(Supplied passage Opens)

Design meeting: consts in patterns

We allow using (some) constants in patterns. However, we cannot allow all of them: some just don't have a way of being compared, such as unions; others get rejected for being "not structural-match", as defined in RFC 1445. The structural-match check had some holes so some constants that we do accept get linted as "this will be an error in the future". These lints were introduced a long time ago and have been warn-by-default since Rust 1.48, close to 3 years ago. Since then the pattern matching implementation in the compiler changed a lot and our ideas of what we do and don't want to do with pattern matching also changed. We also realized there are some gaps in what the RFC discusses, such as raw pointers.

It's time to figure out where we want to go with this: enforce RFC 1445 by making (some of) these lints hard errors, or change our mind and remove the lints.

The main questions to figure out are:

  • Which exact consts do we want to accept in patterns?
  • What should their semantics be, i.e., when are they considered to "match" the place-being-matched-on?

(Supplied passage Closes)

> **The task**
According to the design meeting text on consts in patterns, since which Rust version have the lints been warn-by-default?

(Data supplied Opens)

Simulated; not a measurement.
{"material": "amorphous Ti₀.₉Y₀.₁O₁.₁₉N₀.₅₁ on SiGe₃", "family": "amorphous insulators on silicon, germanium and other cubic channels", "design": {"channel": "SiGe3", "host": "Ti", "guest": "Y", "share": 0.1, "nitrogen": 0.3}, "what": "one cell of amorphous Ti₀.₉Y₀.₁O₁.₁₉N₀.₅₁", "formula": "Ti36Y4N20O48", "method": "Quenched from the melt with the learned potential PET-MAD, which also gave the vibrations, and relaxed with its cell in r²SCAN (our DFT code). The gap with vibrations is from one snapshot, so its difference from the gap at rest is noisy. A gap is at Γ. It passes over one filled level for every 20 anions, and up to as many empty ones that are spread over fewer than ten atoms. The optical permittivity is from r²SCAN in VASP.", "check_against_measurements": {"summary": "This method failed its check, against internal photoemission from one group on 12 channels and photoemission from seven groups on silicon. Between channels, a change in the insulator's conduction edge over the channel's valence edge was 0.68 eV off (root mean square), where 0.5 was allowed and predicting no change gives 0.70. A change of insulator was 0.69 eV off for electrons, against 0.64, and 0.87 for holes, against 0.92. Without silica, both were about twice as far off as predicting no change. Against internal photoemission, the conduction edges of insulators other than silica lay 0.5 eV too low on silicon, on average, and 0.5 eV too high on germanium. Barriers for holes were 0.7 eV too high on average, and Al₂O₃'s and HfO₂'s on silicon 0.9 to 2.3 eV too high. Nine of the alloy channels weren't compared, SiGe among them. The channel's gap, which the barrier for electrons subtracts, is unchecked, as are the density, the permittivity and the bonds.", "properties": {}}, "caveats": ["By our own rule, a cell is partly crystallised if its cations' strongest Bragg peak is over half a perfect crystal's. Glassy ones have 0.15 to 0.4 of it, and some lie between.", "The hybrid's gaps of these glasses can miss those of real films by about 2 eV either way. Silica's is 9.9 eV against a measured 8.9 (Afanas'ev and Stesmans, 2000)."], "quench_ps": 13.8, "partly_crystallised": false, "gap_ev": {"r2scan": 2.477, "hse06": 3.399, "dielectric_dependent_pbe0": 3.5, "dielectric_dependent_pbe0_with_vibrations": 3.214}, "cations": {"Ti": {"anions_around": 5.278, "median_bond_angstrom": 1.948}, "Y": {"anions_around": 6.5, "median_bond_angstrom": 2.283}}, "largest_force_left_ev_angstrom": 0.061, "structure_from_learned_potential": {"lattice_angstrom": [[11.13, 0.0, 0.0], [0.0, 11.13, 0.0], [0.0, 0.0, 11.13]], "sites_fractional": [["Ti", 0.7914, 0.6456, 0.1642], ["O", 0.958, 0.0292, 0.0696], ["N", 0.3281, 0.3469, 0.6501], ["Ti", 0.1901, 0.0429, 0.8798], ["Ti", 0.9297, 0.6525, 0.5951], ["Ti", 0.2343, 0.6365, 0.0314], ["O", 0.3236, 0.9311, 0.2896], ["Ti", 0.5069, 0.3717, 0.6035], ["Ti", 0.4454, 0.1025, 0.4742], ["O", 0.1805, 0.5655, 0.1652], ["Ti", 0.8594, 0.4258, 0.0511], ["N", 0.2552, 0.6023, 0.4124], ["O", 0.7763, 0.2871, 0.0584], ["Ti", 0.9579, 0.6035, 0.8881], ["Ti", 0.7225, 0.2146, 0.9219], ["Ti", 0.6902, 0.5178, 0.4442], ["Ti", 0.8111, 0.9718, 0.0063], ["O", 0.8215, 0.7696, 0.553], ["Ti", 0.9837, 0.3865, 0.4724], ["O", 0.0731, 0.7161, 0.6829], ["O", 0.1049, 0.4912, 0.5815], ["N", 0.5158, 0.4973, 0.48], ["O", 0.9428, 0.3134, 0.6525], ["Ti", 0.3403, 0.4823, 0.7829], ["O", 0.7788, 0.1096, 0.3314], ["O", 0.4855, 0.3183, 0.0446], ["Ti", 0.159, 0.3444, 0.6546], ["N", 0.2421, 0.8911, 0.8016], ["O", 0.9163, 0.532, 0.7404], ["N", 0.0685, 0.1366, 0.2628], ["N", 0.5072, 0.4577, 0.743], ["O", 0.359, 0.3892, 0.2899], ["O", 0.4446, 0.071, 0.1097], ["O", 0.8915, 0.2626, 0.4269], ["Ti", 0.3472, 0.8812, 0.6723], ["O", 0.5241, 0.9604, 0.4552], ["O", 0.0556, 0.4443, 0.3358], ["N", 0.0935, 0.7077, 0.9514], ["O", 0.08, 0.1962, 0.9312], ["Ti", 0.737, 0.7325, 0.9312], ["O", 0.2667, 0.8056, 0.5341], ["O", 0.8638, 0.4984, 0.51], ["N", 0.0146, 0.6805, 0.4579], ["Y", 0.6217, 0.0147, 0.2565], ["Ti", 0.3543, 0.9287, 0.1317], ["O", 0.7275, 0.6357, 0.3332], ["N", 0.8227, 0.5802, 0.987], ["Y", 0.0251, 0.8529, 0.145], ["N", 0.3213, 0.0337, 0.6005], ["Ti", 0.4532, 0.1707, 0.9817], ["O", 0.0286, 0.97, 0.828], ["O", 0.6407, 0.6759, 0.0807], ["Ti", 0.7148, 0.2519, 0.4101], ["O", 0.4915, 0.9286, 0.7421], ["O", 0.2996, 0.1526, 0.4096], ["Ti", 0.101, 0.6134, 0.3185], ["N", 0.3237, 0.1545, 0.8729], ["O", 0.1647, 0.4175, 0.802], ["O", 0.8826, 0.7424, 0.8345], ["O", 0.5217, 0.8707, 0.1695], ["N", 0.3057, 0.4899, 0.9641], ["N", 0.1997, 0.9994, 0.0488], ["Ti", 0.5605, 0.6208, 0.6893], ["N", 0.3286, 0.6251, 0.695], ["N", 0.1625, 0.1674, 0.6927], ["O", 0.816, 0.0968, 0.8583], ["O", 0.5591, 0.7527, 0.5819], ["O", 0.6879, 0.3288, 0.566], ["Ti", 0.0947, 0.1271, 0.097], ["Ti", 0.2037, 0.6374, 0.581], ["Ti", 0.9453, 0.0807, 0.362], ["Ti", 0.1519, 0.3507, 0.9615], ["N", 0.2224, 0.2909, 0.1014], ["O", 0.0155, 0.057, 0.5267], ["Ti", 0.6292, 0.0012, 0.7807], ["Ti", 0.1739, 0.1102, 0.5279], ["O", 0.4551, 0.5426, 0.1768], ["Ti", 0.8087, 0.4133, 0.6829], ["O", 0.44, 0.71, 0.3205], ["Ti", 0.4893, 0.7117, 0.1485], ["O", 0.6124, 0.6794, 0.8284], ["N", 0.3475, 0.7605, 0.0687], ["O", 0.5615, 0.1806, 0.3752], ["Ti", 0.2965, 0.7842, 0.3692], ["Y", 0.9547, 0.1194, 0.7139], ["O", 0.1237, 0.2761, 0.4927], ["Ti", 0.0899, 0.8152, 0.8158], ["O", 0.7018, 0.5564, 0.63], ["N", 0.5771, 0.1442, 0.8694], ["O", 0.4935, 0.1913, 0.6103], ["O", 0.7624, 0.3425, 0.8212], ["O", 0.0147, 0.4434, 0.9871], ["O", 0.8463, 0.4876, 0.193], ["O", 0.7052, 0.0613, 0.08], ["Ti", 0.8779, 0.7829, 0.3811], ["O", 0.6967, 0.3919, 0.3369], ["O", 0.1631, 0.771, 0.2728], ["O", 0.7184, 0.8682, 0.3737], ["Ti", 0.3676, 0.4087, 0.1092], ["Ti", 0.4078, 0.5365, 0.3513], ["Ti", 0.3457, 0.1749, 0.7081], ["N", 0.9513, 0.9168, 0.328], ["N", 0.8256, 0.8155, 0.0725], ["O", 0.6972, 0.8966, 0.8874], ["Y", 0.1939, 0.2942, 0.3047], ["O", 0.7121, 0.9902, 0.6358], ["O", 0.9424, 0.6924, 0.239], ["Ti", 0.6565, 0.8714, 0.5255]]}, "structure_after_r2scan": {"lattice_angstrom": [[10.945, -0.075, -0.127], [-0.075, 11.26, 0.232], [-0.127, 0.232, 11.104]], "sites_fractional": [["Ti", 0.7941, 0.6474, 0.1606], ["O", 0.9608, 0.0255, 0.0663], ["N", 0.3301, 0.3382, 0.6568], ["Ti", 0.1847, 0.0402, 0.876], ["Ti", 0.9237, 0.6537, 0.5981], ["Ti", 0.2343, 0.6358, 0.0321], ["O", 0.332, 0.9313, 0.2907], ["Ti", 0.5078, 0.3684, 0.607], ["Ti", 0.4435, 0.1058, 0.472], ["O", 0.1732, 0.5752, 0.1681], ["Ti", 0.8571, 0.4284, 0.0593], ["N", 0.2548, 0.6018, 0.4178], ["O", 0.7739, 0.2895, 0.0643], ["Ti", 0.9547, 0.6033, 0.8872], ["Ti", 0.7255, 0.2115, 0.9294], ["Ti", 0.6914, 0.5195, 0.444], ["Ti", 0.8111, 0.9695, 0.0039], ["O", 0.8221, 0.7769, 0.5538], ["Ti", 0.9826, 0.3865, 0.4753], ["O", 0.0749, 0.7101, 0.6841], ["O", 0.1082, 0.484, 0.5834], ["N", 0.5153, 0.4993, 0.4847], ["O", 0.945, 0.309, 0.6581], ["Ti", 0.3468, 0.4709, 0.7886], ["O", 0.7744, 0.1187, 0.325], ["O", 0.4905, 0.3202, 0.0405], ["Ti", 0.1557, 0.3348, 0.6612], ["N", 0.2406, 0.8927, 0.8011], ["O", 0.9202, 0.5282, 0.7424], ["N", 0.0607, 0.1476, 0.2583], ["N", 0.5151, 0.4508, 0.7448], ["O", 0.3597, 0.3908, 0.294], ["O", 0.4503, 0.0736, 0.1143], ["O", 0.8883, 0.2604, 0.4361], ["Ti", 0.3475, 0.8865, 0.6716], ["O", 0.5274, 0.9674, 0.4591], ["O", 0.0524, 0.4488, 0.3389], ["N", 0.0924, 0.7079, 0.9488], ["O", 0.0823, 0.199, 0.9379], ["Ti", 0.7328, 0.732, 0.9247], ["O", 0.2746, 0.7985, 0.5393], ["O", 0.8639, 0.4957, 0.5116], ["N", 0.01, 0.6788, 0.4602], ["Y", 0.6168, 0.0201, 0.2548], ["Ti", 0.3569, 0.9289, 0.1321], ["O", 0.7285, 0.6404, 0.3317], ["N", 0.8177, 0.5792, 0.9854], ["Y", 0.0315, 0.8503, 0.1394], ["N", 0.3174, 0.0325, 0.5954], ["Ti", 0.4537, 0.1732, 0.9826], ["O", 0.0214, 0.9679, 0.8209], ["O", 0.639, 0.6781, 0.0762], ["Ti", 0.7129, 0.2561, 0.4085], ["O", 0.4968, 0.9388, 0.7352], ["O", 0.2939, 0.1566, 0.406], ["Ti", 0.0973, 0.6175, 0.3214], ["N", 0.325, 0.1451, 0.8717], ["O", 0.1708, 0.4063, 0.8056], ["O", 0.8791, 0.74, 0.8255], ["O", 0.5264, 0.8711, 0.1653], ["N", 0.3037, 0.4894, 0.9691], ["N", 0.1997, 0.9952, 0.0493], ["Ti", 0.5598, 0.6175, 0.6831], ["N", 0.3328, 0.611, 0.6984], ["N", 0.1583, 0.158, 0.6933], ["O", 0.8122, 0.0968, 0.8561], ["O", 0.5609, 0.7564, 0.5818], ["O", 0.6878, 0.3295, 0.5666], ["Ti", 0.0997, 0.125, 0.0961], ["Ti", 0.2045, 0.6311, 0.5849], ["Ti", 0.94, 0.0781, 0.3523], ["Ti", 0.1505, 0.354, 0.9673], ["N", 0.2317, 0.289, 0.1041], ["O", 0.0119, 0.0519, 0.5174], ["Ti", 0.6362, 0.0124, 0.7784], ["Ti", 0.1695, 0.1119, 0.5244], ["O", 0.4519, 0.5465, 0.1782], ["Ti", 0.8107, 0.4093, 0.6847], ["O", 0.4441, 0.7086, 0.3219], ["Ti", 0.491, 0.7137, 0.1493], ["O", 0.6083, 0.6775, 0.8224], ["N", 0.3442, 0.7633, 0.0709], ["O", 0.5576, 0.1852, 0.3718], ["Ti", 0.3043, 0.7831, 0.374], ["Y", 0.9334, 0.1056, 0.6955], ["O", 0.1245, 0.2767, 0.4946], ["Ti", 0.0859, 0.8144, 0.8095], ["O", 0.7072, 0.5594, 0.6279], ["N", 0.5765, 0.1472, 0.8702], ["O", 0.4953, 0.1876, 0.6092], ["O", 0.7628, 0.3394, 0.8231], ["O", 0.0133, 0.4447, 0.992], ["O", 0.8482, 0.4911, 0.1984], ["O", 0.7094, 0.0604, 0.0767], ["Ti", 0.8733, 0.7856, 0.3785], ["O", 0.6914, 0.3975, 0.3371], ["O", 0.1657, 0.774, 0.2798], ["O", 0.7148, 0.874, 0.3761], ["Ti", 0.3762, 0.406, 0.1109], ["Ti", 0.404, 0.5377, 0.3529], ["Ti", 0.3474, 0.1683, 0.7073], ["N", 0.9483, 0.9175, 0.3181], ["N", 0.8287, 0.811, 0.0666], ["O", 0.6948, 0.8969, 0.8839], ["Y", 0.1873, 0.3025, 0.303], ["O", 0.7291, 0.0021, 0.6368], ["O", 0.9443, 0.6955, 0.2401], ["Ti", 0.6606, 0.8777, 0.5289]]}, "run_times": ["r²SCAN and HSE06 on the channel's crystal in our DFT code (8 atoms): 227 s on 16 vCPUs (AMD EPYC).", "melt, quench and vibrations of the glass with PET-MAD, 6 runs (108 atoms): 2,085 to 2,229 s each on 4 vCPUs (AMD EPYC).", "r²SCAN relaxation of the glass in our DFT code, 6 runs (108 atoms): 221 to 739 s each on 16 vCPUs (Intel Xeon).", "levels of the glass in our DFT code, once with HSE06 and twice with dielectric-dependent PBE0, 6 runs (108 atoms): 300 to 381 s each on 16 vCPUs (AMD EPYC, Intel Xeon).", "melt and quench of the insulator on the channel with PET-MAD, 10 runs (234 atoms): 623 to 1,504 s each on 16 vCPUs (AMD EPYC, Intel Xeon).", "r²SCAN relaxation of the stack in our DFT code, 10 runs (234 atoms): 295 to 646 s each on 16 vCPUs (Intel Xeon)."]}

(Data supplied Closes)
(Data supplied Opens)

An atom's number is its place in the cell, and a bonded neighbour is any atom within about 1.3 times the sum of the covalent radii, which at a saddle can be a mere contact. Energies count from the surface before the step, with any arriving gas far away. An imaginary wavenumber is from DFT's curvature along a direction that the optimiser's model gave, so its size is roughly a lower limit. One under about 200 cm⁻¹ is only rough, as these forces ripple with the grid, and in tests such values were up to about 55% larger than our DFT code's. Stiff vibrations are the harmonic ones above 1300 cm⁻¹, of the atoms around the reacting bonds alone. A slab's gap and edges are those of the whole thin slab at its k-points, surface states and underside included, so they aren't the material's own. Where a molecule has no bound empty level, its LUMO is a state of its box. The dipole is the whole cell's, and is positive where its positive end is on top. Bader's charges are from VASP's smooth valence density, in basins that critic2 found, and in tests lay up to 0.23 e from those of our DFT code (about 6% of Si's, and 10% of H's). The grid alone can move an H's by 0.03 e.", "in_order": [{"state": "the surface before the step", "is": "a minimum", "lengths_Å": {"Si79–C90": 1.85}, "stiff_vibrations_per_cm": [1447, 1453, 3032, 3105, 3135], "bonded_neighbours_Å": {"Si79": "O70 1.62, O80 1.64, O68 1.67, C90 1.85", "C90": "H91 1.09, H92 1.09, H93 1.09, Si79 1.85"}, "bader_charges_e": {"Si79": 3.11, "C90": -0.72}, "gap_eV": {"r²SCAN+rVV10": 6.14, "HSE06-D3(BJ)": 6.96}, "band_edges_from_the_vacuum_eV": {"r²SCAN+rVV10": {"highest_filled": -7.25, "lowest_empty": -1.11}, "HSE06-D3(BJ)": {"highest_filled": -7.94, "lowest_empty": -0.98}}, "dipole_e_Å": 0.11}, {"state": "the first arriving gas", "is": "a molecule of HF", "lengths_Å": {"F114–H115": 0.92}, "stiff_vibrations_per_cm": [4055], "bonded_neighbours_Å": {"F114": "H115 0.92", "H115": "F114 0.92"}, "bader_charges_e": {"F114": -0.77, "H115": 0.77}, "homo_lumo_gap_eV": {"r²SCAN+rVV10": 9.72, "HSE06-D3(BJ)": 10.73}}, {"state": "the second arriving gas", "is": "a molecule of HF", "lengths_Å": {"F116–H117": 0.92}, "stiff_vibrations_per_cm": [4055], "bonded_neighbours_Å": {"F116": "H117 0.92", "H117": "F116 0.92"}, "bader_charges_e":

(Data supplied Closes)

> **Exercise solution**
Since Rust 1.48.